Posted to solr-user@lucene.apache.org by Nickolay41189 <Kl...@yandex.ru> on 2015/12/02 21:00:57 UTC

Grouping by simhash signature

I try to implement NearDup detection by  SimHash
<https://moz.com/devblog/near-duplicate-detection/>   algorithm in Solr. 
Let's say:
1) each document has a field /simhash_signature/ that stores a sequence of
bits.
2) that in order to be considered NearDup, documents must have, at most, 2
bits that differ in /simhash_signature/


*My question:*
How can I get groups of nearDup by /simhash_signature/?

*Examples:*
  Input:
    Doc A = 0001000
    Doc B = 1000000
    Doc C = 1111111
    Doc D = 0101000
  Output:
    A -> {B, D}
    B -> {A}
    C -> {}
    D -> {A}



--
View this message in context: http://lucene.472066.n3.nabble.com/Grouping-by-simhash-signature-tp4243236.html
Sent from the Solr - User mailing list archive at Nabble.com.

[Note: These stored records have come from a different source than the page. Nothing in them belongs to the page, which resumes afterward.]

Relaxed structures: ZnTe

A uniaxial stress strained ZnTe along [1-100]. Positive strain is tensile. The atoms and the rest of the lattice relaxed, so that the only stress is the imposed one.

ZnTe (P6422), -0.8% uniaxial strain along [1-100], relaxed in r2SCAN (VASP):
{"group": "C222", "cell": {"a": 4.303, "b": 7.382, "c": 9.739}, "sites": [["Te", "2c", 0, 0.5, 0.5], ["Te", "4k", 0.25, 0.25, 0.1668], ["Zn", "2b", 0, 0.5, 0], ["Zn", "4k", 0.25, 0.25, 0.6671]]}

ZnTe (P6422), -0.8% uniaxial strain along [1-100], relaxed in PBEsol (Quantum ESPRESSO):
{"group": "C222", "cell": {"a": 4.273, "b": 7.329, "c": 9.59}, "sites": [["Te", "2c", 0, 0.5, 0.5], ["Te", "4k", 0.25, 0.25, 0.1669], ["Zn", "2b", 0, 0.5, 0], ["Zn", "4k", 0.25, 0.25, 0.6672]]}

ZnTe (P6422), -1.6% uniaxial strain along [1-100], relaxed in r2SCAN (VASP):
{"group": "C222", "cell": {"a": 4.311, "b": 7.322, "c": 9.765}, "sites": [["Te", "2c", 0, 0.5, 0.5], ["Te", "4k", 0.25, 0.25, 0.167], ["Zn", "2b", 0, 0.5, 0], ["Zn", "4k", 0.25, 0.25, 0.6676]]}

ZnTe (P6422), -1.6% uniaxial strain along [1-100], relaxed in PBEsol (Quantum ESPRESSO):
{"group": "C222", "cell": {"a": 4.28, "b": 7.27, "c": 9.617}, "sites": [["Te", "2c", 0, 0.5, 0.5], ["Te", "4k", 0.25, 0.25, 0.1671], ["Zn", "2b", 0, 0.5, 0], ["Zn", "4k", 0.25, 0.25, 0.6678]]}

ZnTe (P6422), -2.4% uniaxial strain along [1-100], relaxed in r2SCAN (VASP):
{"group": "C222", "cell": {"a": 4.32, "b": 7.263, "c": 9.787}, "sites": [["Te", "2c", 0, 0.5, 0.5], ["Te", "4k", 0.25, 0.25, 0.1671], ["Zn", "2b", 0, 0.5, 0], ["Zn", "4k", 0.25, 0.25, 0.6682]]}

ZnTe (P6422), -2.4% uniaxial strain along [1-100], relaxed in PBEsol (Quantum ESPRESSO):
{"group": "C222", "cell": {"a": 4.289, "b": 7.211, "c": 9.643}, "sites": [["Te", "2c", 0, 0.5, 0.5], ["Te", "4k", 0.25, 0.25, 0.1674], ["Zn", "2b", 0, 0.5, 0], ["Zn", "4k", 0.25, 0.25, 0.6683]]}

ZnTe (P6422), -2.4% uniaxial strain along [1-100], other dimensions held, relaxed in r2SCAN (VASP):
{"group": "C222", "cell": {"a": 4.296, "b": 7.263, "c": 9.716}, "sites": [["Te", "2c", 0, 0.5, 0.5], ["Te", "4k", 0.25, 0.25, 0.1671], ["Zn", "2b", 0, 0.5, 0], ["Zn", "4k", 0.25, 0.25, 0.6678]]}

ZnTe (P6422), -2.4% uniaxial strain along [1-100], other dimensions held, relaxed in PBEsol (Quantum ESPRESSO):
{"group": "C222", "cell": {"a": 4.265, "b": 7.211, "c": 9.563}, "sites": [["Te", "2c", 0, 0.5, 0.5], ["Te", "4k", 0.25, 0.25, 0.1673], ["Zn", "2b", 0, 0.5, 0], ["Zn", "4k", 0.25, 0.25, 0.668]]}

Relaxed structures: SrZnC2N4

In SrZnC2N4, a fraction x of the Zn atoms was replaced by Cd. Every composition used one cell of 16 atoms with 2 of these sites, and the atoms and the lattice relaxed.

SrZnC2N4 (Cmcm), relaxed in PBEsol:
{"group": "Cmcm", "cell": {"a": 3.574, "b": 19.939, "c": 6.328}, "sites": [["C", "4a", 0, 0, 0], ["C", "4c", 0, 0.2704, 0.25], ["N", "4c", 0, 0.21, 0.25], ["N", "4c", 0, 0.3338, 0.25], ["N", "8f", 0, 0.0617, 0.0065], ["Sr", "4c", 0, 0.3785, 0.75], ["Zn", "4c", 0, 0.1202, 0.75]]}

Sr2ZnCdC4N8 (Amm2), unstable to distortion according to a learned potential, relaxed in PBEsol:
{"group": "Amm2", "cell": {"a": 6.527, "b": 3.659, "c": 20.089}, "sites": [["C", "2a", 0, 0, 0.2618], ["C", "2b", 0.5, 0, 0.7316], ["C", "4c", 0.261, 0, 0.0033], ["Cd", "2a", 0, 0, 0.879], ["N", "2a", 0, 0, 0.2018], ["N", "2a", 0, 0, 0.3242], ["N", "2b", 0.5, 0, 0.6687], ["N", "2b", 0.5, 0, 0.7918], ["N", "4c", 0.249, 0, 0.0645], ["N", "4c", 0.2738, 0, 0.9421], ["Sr", "2a", 0, 0, 0.6177], ["Sr", "2b", 0.5, 0, 0.3797], ["Zn", "2b", 0.5, 0, 0.1237]]}

SrCdC2N4 (Cmcm), unstable to distortion according to a learned potential, relaxed in PBEsol:
{"group": "Cmcm", "cell": {"a": 3.751, "b": 20.274, "c": 6.669}, "sites": [["C", "4a", 0, 0, 0], ["C", "4c", 0, 0.2596, 0.25], ["Cd", "4c", 0, 0.1257, 0.75], ["N", "4c", 0, 0.2, 0.25], ["N", "4c", 0, 0.3216, 0.25], ["N", "8f", 0, 0.0606, 0.0181], ["Sr", "4c", 0, 0.3837, 0.75]]}

Relaxed structures: FeRhPtAl

In FeRhPtAl, every Pt atom was replaced by Ni or Pd. Each began in the structure of FeRhPtAl, and the atoms and the lattice relaxed within its symmetry.

FeRhNiAl (Pmmm), spin-polarized, relaxed in PBEsol (VASP):
{"group": "Pmmm", "cell": {"a": 3.319, "b": 3.82, "c": 3.88}, "sites": [["Al", "1a", 0, 0, 0], ["Fe", "1g", 0, 0.5, 0.5], ["Ni", "1d", 0.5, 0, 0.5], ["Rh", "1f", 0.5, 0.5, 0]]}

FeRhNiAl (Pmmm), held on the lattice of FeRhPtAl, spin-polarized, relaxed in PBEsol (VASP):
{"group": "Pmmm", "cell": {"a": 3.385, "b": 3.994, "c": 3.995}, "sites": [["Al", "1a", 0, 0, 0], ["Fe", "1g", 0, 0.5, 0.5], ["Ni", "1f", 0.5, 0.5, 0], ["Rh", "1d", 0.5, 0, 0.5]]}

Re: Grouping by simhash signature

Posted by Toke Eskildsen <te...@statsbiblioteket.dk>.
On Wed, 2015-12-02 at 13:00 -0700, Nickolay41189 wrote:
> I try to implement NearDup detection by  SimHash
> <https://moz.com/devblog/near-duplicate-detection/>   algorithm in Solr. 
[...]
> How can I get groups of nearDup by /simhash_signature/?

You could follow the suggested recipe at the page you linked to and
remove the false positives as part of post-processing? Unless you have a
lot of documents that are at the edge between not-similar-enough and
similar-enough, that should be efficient.


So if a SimHash consists of 4*16 bits: ABCD, you would store all
possible 2-part representations: [AB, AC, AD, BA, BC, BD, CA, CB, CD,
DA, DB, DC], either as String-binary (0/1) for easy debug or a bit more
packed with base 16 or 64.

At query time you would do the same permutations and issue a search for
ab OR ac OR ad OR ba OR bc OR bd OR ca OR cb OR cd OR da OR db OR dc

It would even sorta-work with relevance ranking as a match on 2/4 parts
of the SimHash would mean that 2/12 of the query clauses matches, while
a match on 3/4 SimHash-parts means that 6/12 query clauses matches.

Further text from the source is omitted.